A very old Westchester County collector maintained for many years (1940's -60's) that he owned an uncirculated 1895, but he never got around to exhibiting the coin. His own mention that its color and surfaces were atypical rouses my suspicion that it was either a drastically cleaned ex-Proof or a forgery. In this instance, it is definitely unsafe to presume genuineness until falsity is disproven.
As a result of this total disappearance of business strikes, date collector pressure on proofs has sent pirces into orbit somewhere over the heads of most of the astronauts; one might even say well into the Van Allen belt, though Lord knows if the co-author of the dollar book ever owned an 1895. Auction records have recurrently been in the $6,000 to $8,500 range. Several small hoards exist. The coin is always available for a price - but what a price!
Van Allen cites quarterly mintages: 290, 180, 90 and 320, all for sets.
Silver proof sets. [880] These used to be offered fairly frequently -perhaps the same six or eight sets being reoffered -between about 1947 and 1953. Now the original sets have mostly been broken up in order to sell the dollar separately. Some have naturally been reassembled. Garrett's brought $11,500. Quarterly mintages as above.
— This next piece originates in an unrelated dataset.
When Nb3Mo2C (Cmcm) is calculated with r2SCAN, the formation enthalpy is -0.1 eV per atom. We ran r²SCAN+rVV10 on Cs12Pb12B12Se37 (P1) and found that its net magnetization is 0.0 μB per atom. When the (102) facet of ZrNb3Fe8 (P-4m2) is calculated with r2SCAN, the specific surface energy is 2.6 J m-2. We ran r2SCAN on Mg2Ta7V2Be32C26 (P4/mmm) and found that its atomic volume is 8 Å³/atom. When Co4Pd6Pt4Be (I4/mmm) is calculated with PBEsol (remark: the magnetic order is undecided), the site magnetic moment (max.) is 1.89 μ_B, the saturation magnetization is 0.54 T, the magnitude of the spin polarization at the Fermi level is 37 % and the energy advantage of parallel spin alignment over the best alternative arrangement is 1 meV per magnetic atom. We ran r2SCAN on Er2LuC2 (P63/mmc) (remark: 4f moments left out) and found that its net magnetization is 0.0 μB per atom. We ran r²SCAN+U on CdMnO3 (R-3c) and found that its B0 is 205 GPa. When Ba2Sr2MnFeTaWO12 (Cc) is calculated with r2SCAN, the site magnetic moment (max.) is 3.99 μ_B, the saturation magnetization is 0.00 T and the energy advantage of parallel spin alignment over the best alternative arrangement is -95 meV per magnetic atom. When Co5SiP2 (Pbam) is calculated with r²SCAN+rVV10, the net magnetization is 0.4 μB per atom. We ran r²SCAN+U on Cu3Os4O12 (C2/m) and found that its atomic volume is 13 Å³/atom. We ran r²SCAN+rVV10 on Sb2B4O5F8 (P1) and found that its B0 is 24 GPa. When MnNiAl (I4mm) is calculated with r2SCAN, the site magnetic moment (max.) is 3.64 μ_B, the saturation magnetization is 0.00 T, the magnitude of the spin polarization at the Fermi level is 0.00 % and the energy advantage of parallel spin alignment over the best alternative arrangement is -8 meV per magnetic atom.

Quarter Eagle. [119] B-1. Date slants up to r., left base of 1 r. of center of dentil, minute point down from lower part of bun. Same dies used on, apparently, all proofs and some business strikes. Other business strikes -including, alas, some very deceptive prooflike ones -are from B-2 dies:date higher, 5 close to bust, left base of lover r. edge. Many proofs are nicked up. Ullmer:388, "perfectly splendid," brought $1,800; "Rio Rancho": 104, ex "Gilhousen":259, $2,200; Breen 11:664, $2,450.
Half Eagle. [81] Rare, though sometimes available for a price -generally now in low to middle four figures. Garrett: 522 brought $2,200.
Eagle. [56] Date begins low, slants up to r., left base of 1 left of center; polish at IB, Y and eye; floating curls behind neck. Under 30 survive, possibly under 25. Not many auction records recent enough to mean anything: KS 2/60:2814; Wolfson: 778; S. S. Forrest; Ullmer:503 ("rainspot" between 4th and 5th stars), $6,250; Garrett:521; Kern:527; Rovensky:1672.
Double Eagle. [51] In date 1 about central between bust and border, its left base slightly r. of center. In the same rarity class as the eagle, give or take 3 or 4 coins each way. Wolfson:965 may possibly have been a reappearance of Bell I - Baldenhofer:1580.